Detecting academic integrity breaches

Research shows that individual markers are often the most effective in making initial detections, based on their knowledge of a student’s ability and the relevance of their responses to questions.  While there are tools available to assist in this process, the importance of academic judgment cannot be overstated when it comes to interpreting whether plagiarism or other forms of academic dishonesty (eg, recycling, peer-to-peer plagiarism and collusion, etc.).

The Academic Integrity Policy (2022) requires students to submit all text-based written assignments to similarity detection software. We use Turnitin for this purpose. Turnitin searches for matches between the text in student assignments and text sourced from the internet, published works and student assignments previously submitted to Turnitin.

With the approval of the Deputy Vice-Chancellor (Education) different similarity-detecting software may be used for other types of assessments. Where similarity-detection software is used, it must also be declared in your unit of study outline.
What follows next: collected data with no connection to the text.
Calculations on SnGeSiO6 [P312] (-4.5% biaxial strain in the (0001) plane, other dimensions held) with rigid-ion Morse (force field) yield a lowest optical phonon frequency at Γ (imaginary shown as negative) of 239.1 cm^-1.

First-principles data

Within PBEsol, LiNa3B4O8 (P1, #1) (remark: doubtful: the cell and its end members may not have kept one structure) is found to have an E_mix (ref. LiBO2 and NaBO2, both P21/c) of 16.48 meV/atom.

First-principles data

Si(110) with a single hydrogen atom chemisorbed on each first-layer silicon atom, etch step H2O2(g) → H2O (near the surface, with no covalent bond to it) + O (on the site's own Si and its neighbour Si), with the surface's Si-Si parted (the first reaction of H2O2 near the Si-Si back bond of (*Si)(*SiH)2Si(OH)), simulation box with 1.25 nm² in-plane area by r2SCAN+rVV10 (remark: this method missed its lab check on barriers; another bond may react more easily) → intrinsic activation barrier (referenced to the adsorbed reactants) 0.71 eV, saddle-point energy relative to the separated-reactant asymptote 0.29 eV, Ea (reverse) 5.58 eV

DFT results

Crystal; Space group; Method; Result
Zr2NpK2S6; C2/m, monoclinic; r2SCAN+rVV10; V/N 25.6 A^3/atom
ordered MnIn0.5Ga0.5O3; R3, rhombohedral; r2SCAN+U; "Bader volume averaged over Mn sites 8.2 Å³; Bader volume averaged over In sites 11.8 Å³; Bader volume averaged over Ga sites 7.2 Å³; Bader volume averaged over O sites 12.0 Å³"
As2P; Cm, monoclinic; r2SCAN+rVV10; C46 6.2 GPa
Pd9Hf2Sc; P4/mmm, tetragonal; r2SCAN; ρλ product along the least favorable axis 34.8 ×10⁻¹⁶ Ω m²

{"compound": "PdPtBiSn", "space_group": "P3m1, #156", "system": "(1+1) SL", "method": "WC", "density of states N(E) averaged over approximately E_F ± 0.4 eV [states/eV per atom]": 0.465}
{"compound": "SnPbGeSi", "space_group": "Pmm2, #25", "system": "(1+1) SL", "method": "DFT (PBE)", "density of states N(E) averaged over approximately E_F ± 0.4 eV [states/eV per atom]": 0.090}
{"compound": "HfIn", "space_group": "Pnma, #62", "method": "LAK", "density of states N(E) averaged over approximately E_F ± 0.4 eV [states/eV per atom]": 0.544}
{"compound": "Ti2SeS", "space_group": "P21/c", "system": "2 + 2 superlattice", "method": "DFT (PBEsol)", "remark": "doubtful: the average over energy may be far from the value at the Fermi level itself, and can even change the other way", "density of states N(E) averaged over approximately E_F ± 0.4 eV [states/eV per atom]": 0.641}
{"compound": "HfWS2Se2", "space_group": "P3m1, #156", "system": "(1+1) SL", "method": "DFT (PBEsol)", "density of states N(E) averaged over approximately E_F ± 0.4 eV [states/eV per atom]": 0.212}
{"compound": "AgPt", "space_group": "P3m1, #156", "system": "(2+2) SL", "method": "DFT (PBE)", "density of states N(E) averaged over approximately E_F ± 0.4 eV [states/eV per atom]": 0.719}
{"compound": "CoNiSi4", "space_group": "P4/mmm, #123", "method": "DFT (r2SCAN)", "density of states N(E) averaged over approximately E_F ± 0.4 eV [states/eV per atom]": 0.176}
{"compound": "Hf3Zr3O2", "space_group": "P321", "system": "1 + 1 superlattice", "method": "revPBE", "density of states N(E) averaged over approximately E_F ± 0.4 eV [states/eV per atom]": 0.604}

Calculated properties

## α-Al₂O₃ (space group No. 167), Hᵢ–C_{O} center, charge +3, atom: Al with 5 O at 1.79 to 1.92 Å and 1 H at 1.82 Å, 1.8 Å from the defect
HSE06 ΔSCF on r²SCAN geometries results
remark: such values missed their lab check, which had only other elements
change in aluminum 2p binding energy from its perfect-crystal value: 1.49 eV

Simulation summary

Sn3Si5C8 in #156 | DFT-HSE06 | calculated band gap 0.0 eV
C6H8N2O2 in P21/c, -1% biaxial strain in the (010) plane | r2SCAN+D3(BJ) | calculated band gap 2.4 eV
WIr3 in #221 | DFT-HSE06 | calculated band gap 0.0 eV
MoC in #194 | GW (G₀W₀@PBE) | calculated band gap 0.0 eV; vs lab value: MoC (phase not stated): band gap 0 eV (a metal, no gap)
Cu5Al6 in #71 | DFT-HSE06 | calculated band gap 0.0 eV
BaNiCu2 in #166 | r2SCAN+rVV10 | calculated band gap 0.0 eV
Cs4Se2TeS3 in Cc, P1 order with 62% unlike pairs | AM05 (remark: doubtful: a label or description may not fit the structure that was computed) | calculated band gap 0.9 eV
La3Te4 in I-43d, +2% uniaxial strain along [110] | optB88-vdW | calculated band gap 0.0 eV
TiNiCu2 in #11, (001) in-plane biaxial strain of +1% | DFT-HSE06 | calculated band gap 0.0 eV
Ta2W3Ga in #65, using the Ta2W3Sn cell parameters | DFT-PBEsol | calculated band gap 0.0 eV
NaAlSe2 in #122, +1.6% [110] uniaxial strain, lateral dimensions fixed | DFT-PBEsol | calculated band gap 2.5 eV
Ni3Pt4Cu in P4/mmm, at 2.5 GPa | DFT-PBEsol | calculated band gap 0.0 eV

First-principles data

1. tetragonal ordered W0.5Mo0.5Ni3 (space group #123): r2SCAN modulus of rigidity (G) 105 GPa, Young's modulus E 278 GPa
2. rutile GeO2: r2SCAN modulus of rigidity (G) 149 GPa, Young's modulus E 373 GPa [expt.: shear modulus 150.8 GPa (rutile structure, 298 K, isotropic average), Young's modulus 378 GPa (tetragonal)]
3. tetragonal Sc2BeSi2 (space group #127): PBE modulus of rigidity (G) 73 GPa, Young's modulus E 176 GPa
4. cubic PbO (space group #198): r2SCAN modulus of rigidity (G) 18.2 GPa, Young's modulus E 46 GPa
5. Cd3SnAs2Te2 (space group Pmc21): r2SCAN+rVV10 modulus of rigidity (G) 14 GPa, Young's modulus E 36 GPa
6. trigonal RbCo2TeO6 (space group #149): r2SCAN+rVV10 modulus of rigidity (G) 30 GPa, Young's modulus E 79 GPa
7. LaOs3B2 (space group P6/mmm), no spin: r2SCAN modulus of rigidity (G) 122 GPa, Young's modulus E 317 GPa
8. CuBeS2 (space group I-42d): PBE modulus of rigidity (G) 20 GPa, Young's modulus E 55 GPa
9. TiNiB (space group Pnma): r2SCAN modulus of rigidity (G) 142 GPa, Young's modulus E 354 GPa
10. tetragonal Ba2AuBi (space group #139): r2SCAN+rVV10 modulus of rigidity (G) 16 GPa, Young's modulus E 40 GPa
11. CsCl-type VMn: PBE modulus of rigidity (G) 122 GPa, Young's modulus E 314 GPa
12. D022 VPd3: r2SCAN modulus of rigidity (G) 76 GPa, Young's modulus E 202 GPa [expt.: VPd3 (alloy, Fm-3m): shear modulus 68.5 GPa (ultrasonic sound velocities at 10 MHz)]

{"compound": "amorphous InGaZnO4 with a low mass density of 4.75 g cm⁻³", "system": "Ga atom (bonded to 4 O; 3.53 Å from the defect) at an O vacancy (charge 0; the missing O was bonded to 2 In, 1 Ga and 1 Zn; nearest metals Ga at 2.0 Å, Zn at 2.5 Å, In at 2.6 Å, In at 2.9 Å and Zn at 3.3 Å)", "method": "r2SCAN", "remark": "not checked against measurements; a learned potential made the glass; with the core hole its sign may differ", "Ga 1s BE shift (initial state only) vs. mean Ga BE of the defect-free film [eV]": 0.44, "initial-state gallium 1s core-electron binding energy minus that of the same atom without the defect [eV]": 0.20}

New third-party learning teaching and assessment technologies are required to be submitted to the eTools Review Committee in accordance with the Learning and Teaching Policy.

Turnitin released an AI detection tool in April 2023. The University has chosen not to release this tool for broad use due to concerns over the tool’s reliability, the potential for false positives, and potential biases. The Office of Educational Integrity has access, however, and will use it in suspected reported breaches, alongside other tools.

If you suspect that a student has used generative AI inappropriately for an assessment submission, you need to report this as a case to the Office of Educational Integrity for further investigation. Never submit student work to AI detection software yourself – this is a breach of student privacy and intellectual property.